3. Not polishing your application materials. An occasional typo probably won't be a big deal once you're on the job, but employers assume that your job application materials represent you at your absolute best. If you have links on your resume that don't work, inconsistent spacing or other sloppiness, employers will read that as evidence of overall carelessness in your approach to work.

[See: 8 Tacky Job Search Faux Pas.]

4. Not doing your research. Asking your interviewer basic questions about the company that can be answered on the employer's website will make you look unprepared and even lazy. If you ask, "So what exactly does the organization do?" or other questions that you could answer for yourself with five minutes of research, hiring managers will assume that on the job you'll be that employee who doesn't bother to try to find answers on your own before asking others to help you.

5. Interrupting. Once again, interviewers assume that the you they see during interviews is the best, most polished, most polite version of you. So if you interrupt or talk over your interviewer, they're going to assume that you'll be the type of employee who thinks you know better than your colleagues, dominates conversations and is generally rude.

6. Swearing. Some are more comfortable with profanity than others, but it's jarring to hear a job candidate use profanity in an interview.

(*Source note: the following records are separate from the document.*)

First-principles data

H_i near the a-Al₂O₃/a-InGaZnO₄ interface (d = 2.1 Å from interface 1 into a-InGaZnO₄, bonding: 1 O (q = +1), 1 Zn (q = -1)) was studied in r²SCAN (remark: one site in one model; a metastable level in HSE06; the same calculation in HSE06 missed its lab check), where its thermodynamic charge-state transition energy (0/-1) measured from the valence band top of amorphous InGaZnO₄ equals 0.93 eV.
N on O's site near the interface of amorphous SiO2 on amorphous InGaZnO4 (model 2) (6.4 Å into the amorphous InGaZnO4 from interface 1) was studied in r²SCAN (remark: one site in one model; a metastable level in HSE06; the glass itself may hold the carrier; includes a wider rearrangement of the stack; an unsure charge correction; the same calculation in HSE06 missed its lab check), where its thermodynamic charge-state transition energy (+4/+3) measured from the valence band top of amorphous InGaZnO₄ equals 1.33 eV and its thermodynamic charge-state transition energy (+3/+2) measured from the valence band top of amorphous InGaZnO₄ equals 0.79 eV.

Q: What does r2SCAN meta-GGA give for monoclinic Lu2O3 (space group C2/m)?
A: The maximum directional lattice thermal conductivity at room temperature from the Boltzmann transport equation with r2SCAN is 6.06 W/(m K).

Q: What does r2SCAN meta-GGA give for α-molybdenum monoboride?
A: The atomic volume is 10 A^3/atom.
Experimentally, it has a volume of 10.23 Å³/atom (diffraction).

It's just an environment where you don't expect to hear it and it can come across as having poor judgment, even if you're interviewing in an office that won't mind a few swear words once you're on the job.

7. Being too informal when you're emailing. If the emails you send from your phone tend to be littered with typos, wait to respond to employers until you're back at home and at your computer. That "sent from my phone" disclaimer at the bottom of your message won't make typos or messy writing look any better in a high-stakes context like interview correspondence, where you're expected to be polished.

[See: The 10 Most Common Interview Questions.]

8. Openly griping about your last boss. Interviewers don't live in a bubble; we know that bad bosses are out there, and that it's very possible you've worked for a truly terrible manager or two. But you're expected to show discretion in an interview, which means no badmouthing previous employers. Plus, there are two sides to most stories, and you don't want your interviewer wondering if your boss was really as bad as you say or whether you're just difficult to get along with.

9. Putting your interviewer on the spot with "hard sell" questions. You might have read that you should end your interview with questions like "Is there any reason you don't think I'm a great fit for the job?" or "Is there anything standing in the way of me getting an offer?" But an interview shouldn't be a high-pressure sales environment, and these tactics will turn off most interviewers. Your interviewer probably won't feel inclined to give you a detailed explanation of the ways in which you're weaker than other candidates, and making your interviewer feel awkward isn't a good last impression.

10. Getting so concerned with being professional that you become stiff and don't give the interviewer any sense of who you really are. If your desire to be professional leads you to become so stiff and reserved that your interviewer can't get a sense of what you'd be like to work with day to day, that's a negative. It's OK -- and even desirable -- to let some personality show. Don't act like you're meeting the queen; the tone you want is the one you would have in a meeting with a colleague who you don't know well but who you have a generally warm relationship with.